A review by poorashleu
Believe, by Erin McCarthy

4.0

Originally posted here

This series gets better and better. Honestly it does. While I was wading through bad New Adult this series was the gem in the rough. When I finished book two in the series, I quickly went to my public library overdrive account, borrowed this book and then read it in one sitting. What was fascinating to me was how not only did McCarthy weave together these characters and this story, but also how much I started to care. I’m not saying that these are amazing stories that will change the world, because they aren’t. But in the NA genre, they are that true gem in the rough, and let me tell you there is a lot of rough.

This is the story of Robin, a girlfriend from the first two books who started to go further into the background and we quickly found out why. She slept with one of the other three girls boyfriends. She is traumatized, heartbroken and decides to change her ways. Without telling anyone why, which leads all of her friends to worry about her. One of the only people who doesn’t worry about Robin, is Phoenix, who meets Robin at his cousin’s home. Where this story begins to differ from the previous two is that it is told from dual perspectives.

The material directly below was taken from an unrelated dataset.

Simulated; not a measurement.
{"formula": "NiPdSn", "space_group": "P2_1/m", "property": "plasma frequency and Fermi velocity", "method": {"name": "r²SCAN", "program": "The DFT code and BoltzTraP2 26.3.1", "known_error": "In our tests on 28 metals, its plasma frequencies missed the measured ones by 13% in the median and were mostly too high, most of all in the magnets Fe and FeSn, at 1.7 and 2.6 times the measured."}, "notes": ["BoltzTraP2 interpolated the bands from 1592 irreducible k-points. The sums over the Fermi surface are at 300 K, without spin–orbit coupling. The plasma frequency is Drude's, unscreened. All electrons are taken to have one mean free path λ, which isn't calculated. Correlations that make electrons heavier are left out."], "values": {"plasma_frequency_eV": 4.25, "rms_fermi_velocity_1e5_m_per_s": 5.0, "resistivity_times_mean_free_path_1e-16_ohm_m2": 15.7, "lowest_plasma_frequency_eV": 3.63, "highest_plasma_frequency_eV": 5.2, "resistivity_times_mean_free_path_along_best_axis_1e-16_ohm_m2": 11.8, "resistivity_times_mean_free_path_along_worst_axis_1e-16_ohm_m2": 20.0}, "structure": {"cell": {"a": 3.928, "b": 3.776, "c": 6.395, "beta": 98.93}, "sites": [["Ni", "2e", 0.2495, 0.25, 0.4951], ["Pd", "2e", 0.833, 0.25, 0.8342], ["Sn", "2e", 0.6821, 0.25, 0.2327]], "relaxed_in": "r²SCAN", "starting_structure": "a calculated one from the Alexandria database"}, "ground_state": {"method": "r²SCAN", "program": "dft", "energy_above_hull_meV_per_atom": 51, "magnetic_order": "none"}, "notes_on_the_results": {"notes": ["The plasma frequency is 5.20 eV at 12° from [10−1], 3.74 at 15° from [101] and 3.63 along b, with a root mean square of 4.25. On their own k-mesh, these sums have 0.43 states per eV and atom at the Fermi level.", "The resistivity times λ is 11.8 × 10⁻¹⁶ Ω m² at 22° from [10−1], 17.6 along b and 20.0 at 5° from [101], with a harmonic mean of 15.7."]}, "run_times": {"this_property": ["r²SCAN single point with band energies (6 atoms, 480 k-points, bands at 218 k-points): 18 s on 4 vCPUs (AMD EPYC).", "r²SCAN single point with band energies, 4 runs (6 atoms, 480 k-points): from 8 s (bands at 320 k-points) to 16 s (bands at 1,592 k-points) on 16 vCPUs (AMD EPYC), summing to 42 s.", "BoltzTraP2, band interpolation and Boltzmann transport, 3 runs (6 atoms, 4 bands): from 7 s (218 irreducible k-points) to 14 s (1,592 irreducible k-points) on 4 vCPUs (Intel Xeon), summing to 29 s.", "Together these used 14 vCPU-minutes."]}}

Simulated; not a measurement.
{"formula": "Y6Mg5Ga", "space_group": "Cmmm", "property": "orbital make-up of the electronic states", "method": {"name": "r²SCAN, with Löwdin's projections of the states", "program": "our DFT code", "known_error": "In our tests on 61 crystals, our DFT code and VASP agreed within 0.05 eV on a centre and 1 point on a share nine times in ten, but another choice of orbitals often changes a share by 10 to 60% of itself, and typically moves a centre by 0.1 eV, or by 0.3 for an early metal's d and 0.7 for a metal's p."}, "notes": ["Our DFT code projects the states on free atoms' orbitals, made orthogonal by Löwdin's method, and our own script averages over energy, so counts and shares are approximate.", "A shell's centre is the mean energy of the middle 80% of its filled states, over all its element's atoms, and its marks are the means around their 10% and 90% points. Its count includes its share of the bonds, so a formally empty shell has one too.", "Energies are from the Fermi level, and states are counted down to −17 eV. A shell may have gaps between its marks, so its centre is a mean and needn't be a level. Weight in a distant band can pull a mark far out, and the centre too.", "Densities of states are of both spins, and are converged to about 5%, except beside narrow peaks and in dips. Those at the Fermi level are averaged over about 0.1 eV, so beside a steep edge they take in its tail.", "The rest of the states lies in shells that aren't named, such as most elements' outer s, or in no orbital, as between the atoms. Most metals' empty p shells aren't projected on, so their neighbours' counts and shares take in part of that weight.", "The d shell of Y is wide enough to take in part of the neighbours' states, so its weight in the filled states and at the Fermi level can be too high."], "structure": {"cell": {"a": 5.321, "b": 16.011, "c": 7.516}, "sites": [["Y", "4k", 0, 0, 0.2617], ["Y", "8n", 0, 0.3395, 0.2567], ["Mg", "2b", 0.5, 0, 0], ["Mg", "4i", 0, 0.169, 0], ["Mg", "4j", 0, 0.1742, 0.5], ["Ga", "2c", 0.5, 0, 0.5]], "relaxed_in": "r²SCAN", "starting_structure": "a guess, made by putting other elements into a known structure and scaling its cell"}, "values": {"filled_shells": {"Y 4d": {"electrons_per_atom": 2.4, "centre_eV": -1.19, "lower_mark_eV": -3.1, "upper_mark_eV": -0.1}, "Ga 4s": {"electrons_per_atom": 1.3, "centre_eV": -6.16, "lower_mark_eV": -6.7, "upper_mark_eV": -3.9}, "Ga 4p": {"electrons_per_atom": 2.8, "centre_eV": -1.73, "lower_mark_eV": -3.6, "upper_mark_eV": -0.5}}, "states_at_the_fermi_level_per_eV_per_atom": 1.01, "mean_states_per_eV_per_atom_in_ranges_from_the_fermi_level": {"−1.5 to 0 eV": 0.8, "−0.3 to 0 eV": 1.03, "0 to 0.3 eV": 0.78, "0 to 1.5 eV": 0.76}, "shares_at_the_fermi_level_percent": {"Y 4d": 78, "Ga 4p": 3, "the rest": 19}, "states_at_the_fermi_level_per_eV_per_atom_of_its_element": {"Y 4d": 1.58, "Ga 4s": 0.018, "Ga 4p": 0.31}}, "ground_state": {"method": "r²SCAN", "program": "our DFT code", "energy_above_hull_meV_per_atom": 19, "magnetic_order": "none"}, "notes_on_the_results": {"notes": ["Within 1.5 eV of the Fermi level the density of states, per eV and atom and averaged over about 0.1 eV, is highest (1.08) at −0.05 eV. It stays above half of that from −1.63 to +0.42 eV, which reaches beyond those 1.5 eV. Within 1.5 eV of the Fermi level it is lowest (0.50) at +0.75 eV."]}, "run_times": {"this_property": ["Our DFT code, r²SCAN single point with density of states (12 atoms, 245 k-points, 1,521-point k-mesh for the density of states): 42 s on 16 vCPUs (AMD EPYC)."]}}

It was interesting to not only get in the head of the girl, but also the boy. Particularly because Phoenix has an equally fucked up background as his cousins.

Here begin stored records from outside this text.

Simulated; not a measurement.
{"series": "Adsorption of the compounds MCp2 on TiN(111), with a full layer of O in the places of the next N", "what_changes": "the central atom M", "about": "These values are gathered from the members' own records, and the series may have further members that aren't given here. A pair of members is compared in the methods that have both. The methods disagree on it if two put it in opposite orders, each by more than any stated margin, and it's otherwise too close to tell if one is within that margin. Signs are counted likewise. A percentage is null where the mean size is within the margin. Agreement between methods doesn't show that they're right.", "quantities": [{"quantity": "adsorption energy, in eV", "methods_and_checks": ["Plane-wave PAW DFT, with one adsorbate in a periodic slab's cell. A learned potential proposed the poses, r²SCAN+rVV10 relaxed the best, and the other functionals took its lowest structure, which they relaxed again on metals and left as it was elsewhere, so another form may be lower in them. Each value is for the lowest structure found in which the adsorbate stays whole, counted from the clean slab and the free adsorbate, and is negative for binding. A member that reacted in every start has no such value, and is missing. Reactions weren't searched for and no barrier was calculated, so a member with no remark on a lower product may be only metastable too. Members can also differ in their cell, as each one's coverage shows, and unlike surfaces in their slab's thickness and in how fully they're ended."], "members": [{"member": "MgCp2", "note": "1.1 per nm²; no bond to the surface; its class is unchecked against measurements", "r²SCAN+rVV10": -0.55, "rev-vdW-DF2": -0.45, "vdW-DF2": -0.47}, {"member": "CoCp2", "note": "1.1 per nm²; no bond to the surface; its class is unchecked against measurements", "r²SCAN+rVV10": -1.56, "rev-vdW-DF2": -1.64, "vdW-DF2": -1.42}, {"member": "RuCp2", "note": "1.1 per nm²; Ru bonded to the surface's Ti at 2.83 Å, with 3 Ti–N bonds of the slab opened; its class is unchecked against measurements", "r²SCAN+rVV10": -0.73, "rev-vdW-DF2": -0.57, "vdW-DF2": -1.09}], "agreement": {"margin": 0.05, "all methods": {"on_each_member's_sign": {"agree": 3, "disagree": 0}, "on_each_pair's_order": {"agree": 3, "disagree": 0}}, "rev-vdW-DF2 against r²SCAN+rVV10": {"on_each_member's_sign": {"agree": 3, "disagree": 0}, "on_each_pair's_order": {"agree": 3, "disagree": 0}, "mean_difference": 0.06, "mean_absolute_difference_as_percent_of_the_mean_size": 12.0, "mean_absolute_difference_in_changes_between_members_as_percent_of_their_mean_size": 23.8}, "vdW-DF2 against r²SCAN+rVV10": {"on_each_member's_sign": {"agree": 3, "disagree": 0}, "on_each_pair's_order": {"agree": 3, "disagree": 0}, "mean_difference": -0.0467, "mean_absolute_difference_as_percent_of_the_mean_size": 20.4, "mean_absolute_difference_in_changes_between_members_as_percent_of_their_mean_size": 49.5}}}]}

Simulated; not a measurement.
{"title": "Electromigration barriers: the Si adatom on TaSi2(0001)", "crystal": {"formula": "TaSi2", "structure": "C40", "space group": "P6_222 (180)"}, "face": "An ideal cut, bare and relaxed, with no search for a reconstruction or segregation. It has Si and Ta outermost.", "method": "Plane-wave PAW DFT, in a periodic supercell at 0 K, from structures that a learned potential proposed.", "no_result": "The clean face's cell of 105 atoms has an unstable vibration in r²SCAN, of 2.5i THz, so at 0 K it would distort, and its defects' energies aren't given. That is with 0.25 eV of smearing and k-points up to 0.26 Å⁻¹ apart. A slight instability can be an error of those or of the functional, and warmth can steady a real one.", "run_times": ["r²SCAN relaxation of the crystal, and its stresses in each functional, in the DFT code (9 atoms): 90 s on 16 vCPUs (AMD EPYC).", "r²SCAN relaxation of the clean face in the DFT code (15 atoms): 20 s on 16 vCPUs (AMD EPYC).", "r²SCAN relaxation (105 atoms): 30 s on 16 vCPUs (AMD EPYC).", "r²SCAN single point, with a search for lower electronic states, in the DFT code (105 atoms): 38 s on one H100.", "PBEsol single point, with a search for lower electronic states, in the DFT code (105 atoms): 20 s on one H100.", "RPBE single point, with a search for lower electronic states, in the DFT code (105 atoms): 33 s on one H100.", "r²SCAN vibrations in the DFT code (105 atoms): 43 s on one H100."]}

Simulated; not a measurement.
{"step": "Al(CH3)2Cl* → Al(CH3)2* + Cl*", "face": "Rh(211)", "method": "r²SCAN+rVV10 single points in two plane-wave PAW programs, our DFT code and VASP 6.6.1 (at 600 eV, mostly on its GW or hard potentials, with real-space projectors and from a rough start in RPBE), on a saddle and the minima on its two sides, as rev-vdW-DF2 made them from a learned potential's path. They share the slab of 72 atoms, the k-mesh and the smearing. Both values are without spin, so that they can be compared. rev-vdW-DF2 found no moment at the saddle, though r²SCAN may have a lower, magnetic state. The minima needn't be the lowest states of the reactants and products, and a star marks what is adsorbed. This tests the programs, and says nothing of the functional's own error.", "bonded": {"before": "Al to 3 Rh; C to 1 Rh; Cl to 1 Rh", "top": "Al to 3 Rh; C to 1 Rh; Cl to 1 Rh", "after": "Al to 3 Rh; C to 1 Rh; Cl to 2 Rh"}, "top_above_the_minimum_before_it_eV": {"our DFT code": 0.056, "VASP": 0.06, "difference": "0.004 eV, of values near zero"}, "top_above_the_minimum_after_it_eV": {"our DFT code": 0.153, "VASP": 0.153, "difference": "0.000 eV, 0.0% of their mean size"}, "run_times": ["r²SCAN+rVV10 single point on a slab in our DFT code, with a search for lower electronic states, 3 runs (82 atoms): 256 to 1,360 s each on 16 vCPUs (AMD EPYC, Intel Xeon)."]}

Phoenix spends most of the novel not only falling in love with Robin, but also helping Robin work through her problems. And while they work well together, they also work well separately. That is one aspect I’m enjoying from NA novels is the fact that authors are working on creating characters that stand alone. They don’t need someone else to survive, although it makes everything easier, of course. Phoenix has had a fairly horrible life and has anger issues and Robin had drinking issues that she is currently working with. Everything is fine with the two and they are figuring out the relationship waters and then everything comes to ahead and it goes BOOM!

McCarthy however throughout the whole novel spends a lot of time making them human and making everything work, even the small details that don’t seem to matter in the moment. While the series has problematic aspects, I was able to overlook most of them, because when I was reading the genre, there were so many other problematic aspects I was sick of reading about.